This face plate originally originally came in upside down into the replicator software, and I know one of Gaels objectives is not to have to do supports. So I printed it as is upside down, and it worked without supports for me. I'm currently printing with PLA, but Gael prints with ABS, so I think possibly either material would work ok upside down without supports.
Or did you print upside down - and still you had the problem? I can't tell - it looks good to me :)
I printed the V3 version of the eyes. It was upside down and I also used no brim. Had it not broken off of the base at 95% I would have still used the piece. As is though I am afraid it will not fit up correctly. I will take another run at it tonight with the supports and report back.
makes sense now..
Looks like a nice print (couldn't tell its missing 5%)..
What type of printer do you use ?
Material abs / pla ?
Print bed material ?
I'm working with a Replicator 2 (closed source .. booooo!), PLA, and we put blue tape on the print bed. We have 4 spools of filament - Black and White work great, Clear is untested, and Orange you can not print at all - it warps, shrinks and rarely sticks..
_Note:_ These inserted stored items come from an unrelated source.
First-principles data

Within LDA, GeSi₂N₄ (space group P2₁/m) (+1.6% biaxial strain in the (001) plane) is found to have a theoretical VBM–CBM gap of 3.27 eV.
Within PBEsol, Ti₄Si₃C (space group Fmmm) is found to have a cell volume per atom of 13.4 Å³ per atom.
TlSe-type TlInS₂ (space group I4/mcm) (+1.5% shear strain between [001] and [100]) was studied in r2SCAN, where its average nearest-neighbour interatomic distance equals 2.710 Å, its d_min(S–first shell) equals 2.497 Å and its maximum first-shell S–neighbour separation r_max equals 2.500 Å.
Within PBEsol, TiNbO₄ (space group Cmmm) (+2.25% shear strain between [001] and [010]) is found to have an average nearest-neighbour interatomic distance of 1.983 Å, a d_min(Ti–first shell) of 1.970 Å and a maximum first-shell Ti–neighbour separation r_max of 1.989 Å.
Within r2SCAN, anti-NiAs-type NbN (+1.6% biaxial strain in the (0001) plane) is found to have a theoretical VBM–CBM gap of 0.00 eV. As measured, unstrained NbN (Fm-3m) has a band gap of 0 eV (a metal, no gap).
Within PBEsol, Cd₂InAl₃O₈ (space group Cm) (+1.5% biaxial strain in the (001) plane) is found to have a cell volume per atom of 11.6 Å³ per atom.
HfZr₅Ti₄Si₆ (space group Amm2) was studied in PBE, where its lattice parameter a equals 5.324 Å, its length of lattice vector b equals 13.48 Å, its c equals 7.804 Å, its ρ_calc equals 5.899 g/cc and its average nearest-neighbour interatomic distance equals 2.700 Å.
Within LAK, TiZrO₄ (space group R3̄m) (remark: doubtful) is found to have an electron effective mass m* of 2.40 m_0.
Within PBE+D3(BJ), WPBr (space group P6̄m2) is found to have a lattice parameter a of 3.167 Å, a c of 12.28 Å, a ρ_calc of 9.179 g/cc and an average nearest-neighbour interatomic distance of 2.547 Å.
Within MS2, Y4BiAsO4 (space group C2/m) (-4.5% uniaxial strain along [010]) is found to have a theoretical VBM–CBM gap of 0.00 eV.
Within SevenNet-l3i5 (machine-learned potential), Ta₃WN₄ (space group Imm2) (+2% biaxial strain in the (010) plane) is found to have an E_strain of 18.63 meV atom⁻¹ and an average in-plane stress (σ_xx + σ_yy)/2 (tensile > 0) of 13.41 GPa.
Within revPBE, WNb₃ (space group Pmma) (on the lattice of WMo3) is found to have a density of states within about 0.2 eV of the Fermi energy of 0.893 states/eV per atom.
Within rev-vdW-DF2, Ge₂V₂Te₅ (space group P3̄m1) is found to have a ρ_calc of 6.340 g/cc, an average nearest-neighbour interatomic distance of 2.822 Å, a lattice parameter a of 4.036 Å, a c of 16.44 Å and a mean distance between the vanadium site and the 6 closest atoms of 2.796 Å.
La2FeTiS6 (space group Fm-3m) (at 1.5 GPa) was studied in r2SCAN, where its theoretical VBM–CBM gap equals 0.22 eV.
Within PBEsol, Pd₂Co₂GeSi (space group P6̄m2) (on the lattice of Pd2Ir2GeSi) is found to have a theoretical VBM–CBM gap of 0.00 eV.
Within PBEsol, Mn₂Fe₃Ni₃ (space group Pmm2) (remark: doubtful) is found to have a cell volume per atom of 10.5 Å³ per atom.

In2SeS (space group P-6m2), +1% biaxial strain in the (0001) plane by PBE+D3(BJ) -> lattice constant a 3.985 angstrom, cell parameter along the c axis 16.30 angstrom, volumetric mass density 5.048 g/cm^3, mean NN distance 2.601 angstrom, smallest first-neighbour distance of indium 2.557 angstrom, maximum distance from In to its first-shell neighbors 2.794 angstrom
SnCuO₂ (space group P4mm, No. 99) by DFT-LDA -> mean atomic volume 14.6 A^3/atom
Co2PtSi6 (space group P-3m1), on the lattice of Co2NiSi6 by DFT-LDA -> mean NN distance 2.218 angstrom, average Pt-site bond length (8 nearest neighbors) 2.397 angstrom
NaInO (space group P4/mmm, No. 123) by DFT (PBEsol) -> density of states within about 0.2 eV of the Fermi energy 0.218 states/eV per atom
wurtzite magnesia, +1.5% shear strain between [11-20] and [1-100] by DFT (PBEsol) -> calculated smallest valence-to-conduction band gap at the same k-point 3.367 eV; vs experimental value: unstrained MgO (Fm-3m): band gap = 7.8 eV (direct)
Hg₃Mg₅S₄Se₄ (space group R3m, No. 160), +3% biaxial strain in the (0001) plane by DFT (PBE) -> lattice strain Δd/d0 of the (0001) planes -2.295 %
Ga2ScN3 (space group P63mc) by PET-OMat-S (machine-learned potential) -> E_form -0.86 eV/atom
CdPbRb₂Cl₆ (space group P4/mmm, No. 123) by DFT (PBEsol) -> volumetric mass density 3.683 g/cm^3, mean NN distance 2.835 angstrom, lattice constant a 5.455 angstrom, cell parameter along the c axis 10.65 angstrom, average Rb-site bond length (12 nearest neighbors) 3.832 angstrom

| Formula | Symmetry | Functional | Average electron effective mass [m0] | observed |
|---|---|---|---|---|
| CuAu-ordered GaAlN2 | - | GGA-PBE | 0.23 | - |
| 3C-SiC | F-43m, no. 216 | GGA-PBE | 0.29 | electron mass = 0.31 m_e (zincblende) |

My printer is one I hacked together our of an old Fisnar glue robot. Gutted all of the old controls and replaced
all 3 axis with SIMO actuators from the company I work for. I call the whold contraption the Fistnatustein because of the mix and match parts. x and y axis are 10 x 25 integrated lead screws on N17 steppers. Z axis is a 10 x 2 lead screw integrated on a N17 stepper. 300 x 300 x 250 build platform. Heated bed bed plate is .188 inch thick aluminum plate. Works out well. I print everything in PLA 3mm. Using and direct drive j-head hot end. .4 mm nozzle diameter. I am able to print either through the LCD panel or the USB. I'm really pleased with the printer. I have printed down to .1mm layer height with outstanding results just adds a ton of time to the prints. I also use the blue tape on my aluminum bed plate. Its consistent enough for what I am doing. I dont want to spend the extra money on the Kapton tape. As a side bar I am currently working on my own filament extruder. Once I can produce my own filament I will build a couple more printers. I am thinking an oversized Delta design. At the prices I currently pay for filament I have to do something to bring that price more inline.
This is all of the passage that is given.